THE TASK:
List all the Python statements, in order and without the timing notes, that appear under options 1 and 2 in the forum thread below on reading Parquet from S3.

*** PROVIDED PASSAGE ***

Search code examples
pandasamazon-s3parquetpyarrowapache-arrow

fastest method for reading parquet from S3


I have a Parquet file in AWS S3. I would like to read it into a Pandas DataFrame. There are two ways for me to accomplish this.

1)
import pyarrow.parquet as pq
table = pq.read_table("s3://tpc-h-parquet/lineitem/part0.snappy.parquet") (takes 1 sec)
pandas_table = table.to_pandas() ( takes 1 sec !!! )
2)
import pandas as pd
table = pd.read_parquet("s3://tpc-h-parquet/lineitem/part0.snappy.parquet") (takes 2 sec)

I suspect option 2 is really just doing option 1 under the hood anyways.

What is the fastest way for me to read a Parquet file into Pandas?


Solution

  • You are correct. Option 2 is just option 1 under the hood.

    What is the fastest way for me to read a Parquet file into Pandas?

*** End of PROVIDED PASSAGE ***
*** RECORDS PROVIDED ***

Relaxed structures: P63/mmc WS2(0001) on P-3m1 Pr2O2S(0001)

12 cells of WS2(0001) on 7 of Pr2O2S(0001), with [01-10] along [5-4-10]; the film is strained by −3.6% and −3.6% in the plane and +2.4% along its normal. The learned potential PET-MAD placed the film on the substrate, for up to three pairs of terminations. DFT then relaxed up to 6 Å on each side of the interface, with the rest of the substrate held and the rest of the film rigid, and the same atoms of each slab alone.

The interface (42 O, 42 Pr, 117 S and 48 W atoms), relaxed in r2SCAN+rVV10:
249
Lattice="-1.9985 10.3843 0 -7.9938 -6.9228 0 0 0 57.6" pbc="T T F"
O -7.999 -4.619 6.892
O -6 -1.157 6.892
O -2.003 -1.157 6.892
O -7.999 2.304 6.892
O -4.002 2.304 6.892
O -6 5.766 6.892
O -2.003 5.766 6.892
Pr -7.999 -2.31 7.477
Pr -4.002 -2.31 7.477
Pr -6.001 1.151 7.477
Pr -2.004 1.151 7.477
Pr -7.999 4.613 7.477
Pr -4.003 4.613 7.477
Pr -2.004 8.074 7.477
S -6 -3.46 9.46
S -7.998 0.001 9.46
S -4.002 0.001 9.46
S -0.005 0.001 9.46
S -6 3.462 9.46
S -2.003 3.462 9.46
S -4.002 6.924 9.46
Pr -8 -4.618 11.428
Pr -6.002 -1.156 11.428
Pr -2.005 -1.156 11.428
Pr -8 2.305 11.428
Pr -4.003 2.305 11.428
Pr -6.002 5.766 11.428
Pr -2.005 5.766 11.428
O -7.994 -2.308 12.08
O -3.997 -2.308 12.08
O -5.995 1.154 12.08
O -1.998 1.154 12.08
O -7.994 4.615 12.08
O -3.997 4.615 12.08
O -1.998 8.077 12.08
O -7.994 -4.615 13.854
O -5.995 -1.154 13.854
O -1.998 -1.154 13.854
O -7.994 2.308 13.854
O -3.997 2.308 13.854
O -5.995 5.769 13.854
O -1.998 5.769 13.854
Pr -7.994 -2.308 14.477
Pr -3.997 -2.308 14.477
Pr -5.995 1.154 14.477
Pr -1.998 1.154 14.477
Pr -7.994 4.615 14.477
Pr -3.997 4.615 14.477
Pr -1.998 8.077 14.477
S -5.995 -3.461 16.399
S -7.994 0 16.399
S -3.997 0 16.399
S 0 0 16.399
S -5.995 3.461 16.399
S -1.998 3.461 16.399
S -3.997 6.923 16.399
Pr -7.994 -4.615 18.321
Pr -5.995 -1.154 18.321
Pr -1.998 -1.154 18.321
Pr -7.994 2.308 18.321
Pr -3.997 2.308 18.321
Pr -5.995 5.769 18.321
Pr -1.998 5.769 18.321
O -7.994 -2.308 18.945
O -3.997 -2.308 18.945
O -5.995 1.154 18.945
O -1.998 1.154 18.945
O -7.994 4.615 18.945
O -3.997 4.615 18.945
O -1.998 8.077 18.945
O -7.994 -4.615 20.718
O -5.995 -1.154 20.718
O -1.998 -1.154 20.718
O -7.994 2.308 20.718
O -3.997 2.308 20.718
O -5.995 5.769 20.718
O -1.998 5.769 20.718
Pr -7.994 -2.308 21.342
Pr -3.997 -2.307 21.342
Pr -5.996 1.154 21.342
Pr -1.998 1.154 21.343
Pr -7.995 4.615 21.342
Pr -3.997 4.615 21.342
Pr -1.999 8.077 21.342
S -5.996 -3.462 23.266
S -7.996 0 23.267
S -3.995 0.003 23.265
S -0.001 0.001 23.268
S -6 3.462 23.266
S -1.997 3.46 23.266
S -3.995 6.926 23.267
Pr -7.993 -4.613 25.201
Pr -5.995 -1.148 25.2
Pr -1.999 -1.145 25.195
Pr -7.998 2.304 25.202
Pr -4.004 2.305 25.192
Pr -6.001 5.773 25.178
Pr -1.99 5.768 25.188
O -7.988 -2.309 25.777
O -3.994 -2.293 25.763
O -6.004 1.152 25.775
O -2.002 1.158 25.779
O -8.002 4.621 25.777
O -4.002 4.611 25.751
O -1.991 8.077 25.781
S -7.96 -6.606 28.62
S -6.947 -3.726 28.621
S -8.981 -1.403 28.628
S -5.955 -0.84 28.602
S -2.962 -0.263 28.622
S -7.965 1.48 28.611
S -4.947 2.076 28.625
S -1.967 2.65 28.631
S -6.935 4.363 28.648
S -3.949 -3.165 28.657
S -3.964 4.95 28.681
S -2.987 7.806 28.652
W -8.292 -4.87 30.226
W -7.296 -1.986 30.213
W -4.295 -1.416 30.227
W -1.297 -0.835 30.237
W -9.295 0.327 30.234
W -6.289 0.901 30.206
W -3.29 1.476 30.228
W -8.288 3.208 30.228
W -5.294 -4.299 30.253
W -5.287 3.784 30.267
W -2.297 4.365 30.261
W -4.297 6.667 30.286
S -7.956 -6.599 31.833
S -6.971 -3.709 31.834
S -8.944 -1.4 31.841
S -5.967 -0.828 31.815
S -2.966 -0.257 31.834
S -7.946 1.476 31.825
S -4.96 2.032 31.838
S -1.958 2.619 31.843
S -3.978 -3.13 31.865
S -6.968 4.353 31.857
S -3.956 4.93 31.884
S -2.95 7.834 31.861
S -8.29 -4.865 34.979
S -5.292 -4.288 34.979
S -7.291 -1.981 34.979
S -4.293 -1.404 34.979
S -1.295 -0.827 34.979
S -9.289 0.327 34.979
S -6.291 0.904 34.979
S -3.294 1.481 34.979
S -8.29 3.211 34.979
S -5.292 3.788 34.979
S -2.294 4.365 34.979
S -4.293 6.673 34.979
W -7.957 -6.596 36.58
W -6.958 -3.711 36.58
W -3.961 -3.135 36.58
W -8.957 -1.404 36.58
W -5.959 -0.827 36.58
W -2.961 -0.25 36.58
W -7.957 1.481 36.58
W -4.96 2.057 36.58
W -1.962 2.634 36.58
W -6.958 4.365 36.58
W -3.961 4.942 36.58
W -2.961 7.827 36.58
S -8.29 -4.865 38.182
S -5.292 -4.288 38.182
S -7.29 -1.98 38.182
S -4.293 -1.403 38.182
S -1.295 -0.827 38.182
S -9.289 0.327 38.182
S -6.291 0.904 38.182
S -3.293 1.481 38.182
S -8.29 3.212 38.182
S -5.292 3.789 38.182
S -2.294 4.366 38.182
S -4.293 6.673 38.182
S -7.957 -6.595 41.341
S -6.958 -3.711 41.341
S -3.96 -3.134 41.341
S -8.957 -1.403 41.341
S -5.959 -0.826 41.341
S -2.961 -0.249 41.341
S -7.957 1.481 41.341
S -4.96 2.058 41.341
S -1.962 2.635 41.341
S -6.958 4.366 41.341
S -3.96 4.943 41.341
S -2.961 7.827 41.341
W -8.29 -4.864 42.942
W -5.292 -4.287 42.942
W -7.291 -1.98 42.942
W -4.293 -1.403 42.942
W -1.295 -0.826 42.942
W -9.289 0.328 42.942
W -6.292 0.905 42.942
W -3.294 1.482 42.942
W -8.29 3.212 42.942
W -5.292 3.789 42.942
W -2.295 4.366 42.942
W -4.293 6.674 42.942
S -7.957 -6.595 44.543
S -6.957 -3.711 44.543
S -3.96 -3.134 44.543
S -8.956 -1.403 44.543
S -5.958 -0.826 44.543
S -2.961 -0.249 44.543
S -7.957 1.481 44.543
S -4.959 2.058 44.543
S -1.961 2.635 44.543
S -6.957 4.366 44.543
S -3.96 4.943 44.543
S -2.961 7.827 44.543
S -8.3 -4.874 47.611
S -5.302 -4.297 47.611
S -7.3 -1.989 47.611
S -4.303 -1.412 47.611
S -1.305 -0.835 47.611
S -9.299 0.319 47.611
S -6.301 0.895 47.611
S -3.303 1.472 47.611
S -8.3 3.203 47.611
S -5.302 3.78 47.611
S -2.304 4.357 47.611
S -4.303 6.665 47.611
W -7.968 -6.605 49.213
W -6.968 -3.72 49.213
W -3.971 -3.143 49.213
W -8.967 -1.413 49.213
W -5.969 -0.836 49.213
W -2.971 -0.259 49.213
W -7.968 1.472 49.213
W -4.97 2.049 49.213
W -1.972 2.626 49.213
W -6.968 4.356 49.213
W -3.971 4.933 49.213
W -2.971 7.818 49.213
S -8.298 -4.873 50.816
S -5.3 -4.297 50.816
S -7.299 -1.989 50.816
S -4.301 -1.412 50.816
S -1.303 -0.835 50.816
S -9.297 0.319 50.816
S -6.3 0.895 50.816
S -3.302 1.472 50.816
S -8.298 3.203 50.816
S -5.3 3.78 50.816
S -2.303 4.357 50.816
S -4.301 6.665 50.816

The strained slab of P63/mmc WS2(0001) alone (96 S and 48 W atoms), relaxed in r2SCAN+rVV10:
144
Lattice="-1.9985 10.3843 0 -7.9938 -6.9228 0 0 0 35.84" pbc="T T F"
S -7.946 -6.599 6.865
S -6.946 -3.715 6.865
S -3.948 -3.137 6.865
S -8.944 -1.407 6.865
S -5.947 -0.831 6.864
S -2.949 -0.254 6.865
S -7.945 1.478 6.865
S -4.948 2.054 6.865
S -1.95 2.631 6.864
S -6.947 4.362 6.865
S -3.949 4.939 6.865
S -2.95 7.824 6.865
W -8.28 -4.869 8.468
W -5.282 -4.292 8.468
W -7.28 -1.985 8.468
W -4.283 -1.408 8.468
W -1.285 -0.831 8.468
W -9.279 0.323 8.468
W -6.281 0.9 8.468
W -3.284 1.477 8.468
W -8.28 3.208 8.468
W -5.282 3.785 8.468
W -2.284 4.361 8.468
W -4.283 6.669 8.468
S -7.947 -6.599 10.071
S -6.948 -3.714 10.07
S -3.95 -3.138 10.07
S -8.946 -1.407 10.07
S -5.949 -0.83 10.07
S -2.951 -0.253 10.07
S -7.947 1.477 10.07
S -4.949 2.055 10.07
S -1.952 2.631 10.071
S -6.948 4.362 10.07
S -3.95 4.939 10.07
S -2.951 7.824 10.07
S -8.289 -4.879 13.139
S -5.292 -4.302 13.139
S -7.29 -1.995 13.139
S -4.292 -1.418 13.139
S -1.295 -0.841 13.139
S -9.289 0.313 13.139
S -6.291 0.89 13.139
S -3.293 1.467 13.139
S -8.289 3.198 13.139
S -5.292 3.774 13.139
S -2.294 4.351 13.139
S -4.292 6.659 13.139
W -7.957 -6.61 14.74
W -6.958 -3.725 14.74
W -3.96 -3.148 14.74
W -8.956 -1.418 14.74
W -5.958 -0.841 14.74
W -2.961 -0.264 14.74
W -7.957 1.467 14.74
W -4.959 2.044 14.74
W -1.962 2.621 14.74
W -6.958 4.351 14.74
W -3.96 4.928 14.74
W -2.961 7.813 14.74
S -8.289 -4.878 16.342
S -5.291 -4.302 16.342
S -7.29 -1.994 16.342
S -4.292 -1.417 16.342
S -1.295 -0.84 16.342
S -9.288 0.314 16.342
S -6.291 0.89 16.342
S -3.293 1.467 16.342
S -8.289 3.198 16.342
S -5.291 3.775 16.342
S -2.294 4.352 16.342
S -4.292 6.66 16.342
S -7.957 -6.609 19.501
S -6.958 -3.724 19.501
S -3.96 -3.148 19.501
S -8.956 -1.417 19.501
S -5.958 -0.84 19.501
S -2.961 -0.263 19.501
S -7.957 1.468 19.501
S -4.959 2.045 19.501
S -1.962 2.622 19.501
S -6.958 4.352 19.501
S -3.96 4.929 19.501
S -2.961 7.814 19.501
W -8.29 -4.878 21.101
W -5.292 -4.301 21.101
W -7.29 -1.994 21.101
W -4.293 -1.417 21.101
W -1.295 -0.84 21.101
W -9.289 0.314 21.101
W -6.291 0.891 21.101
W -3.293 1.468 21.101
W -8.29 3.199 21.101
W -5.292 3.776 21.101
W -2.294 4.352 21.101
W -4.293 6.66 21.101
S -7.956 -6.609 22.702
S -6.957 -3.724 22.702
S -3.959 -3.148 22.702
S -8.955 -1.417 22.702
S -5.958 -0.84 22.702
S -2.96 -0.263 22.702
S -7.956 1.468 22.702
S -4.958 2.045 22.702
S -1.961 2.621 22.702
S -6.957 4.352 22.702
S -3.959 4.929 22.702
S -2.96 7.814 22.702
S -8.299 -4.887 25.77
S -5.301 -4.31 25.77
S -7.3 -2.003 25.77
S -4.302 -1.426 25.77
S -1.304 -0.849 25.77
S -9.298 0.305 25.77
S -6.301 0.882 25.77
S -3.303 1.459 25.77
S -8.299 3.189 25.77
S -5.301 3.766 25.77
S -2.304 4.343 25.77
S -4.302 6.651 25.77
W -7.967 -6.619 27.373
W -6.968 -3.734 27.373
W -3.97 -3.157 27.373
W -8.966 -1.426 27.373
W -5.969 -0.849 27.373
W -2.971 -0.273 27.373
W -7.967 1.458 27.373
W -4.969 2.035 27.373
W -1.972 2.612 27.373
W -6.968 4.343 27.373
W -3.97 4.92 27.373
W -2.971 7.804 27.373
S -8.297 -4.887 28.976
S -5.3 -4.31 28.976
S -7.298 -2.003 28.976
S -4.301 -1.426 28.976
S -1.303 -0.849 28.976
S -9.297 0.305 28.976
S -6.299 0.882 28.976
S -3.301 1.459 28.976
S -8.297 3.189 28.976
S -5.3 3.766 28.976
S -2.302 4.343 28.976
S -4.301 6.651 28.976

*** End of RECORDS PROVIDED ***

RESULT FOR THIS EXERCISE:
- import pyarrow.parquet as pq
- table = pq.read_table("s3://tpc-h-parquet/lineitem/part0.snappy.parquet")
- pandas_table = table.to_pandas()
- import pandas as pd
- table = pd.read_parquet("s3://tpc-h-parquet/lineitem/part0.snappy.parquet")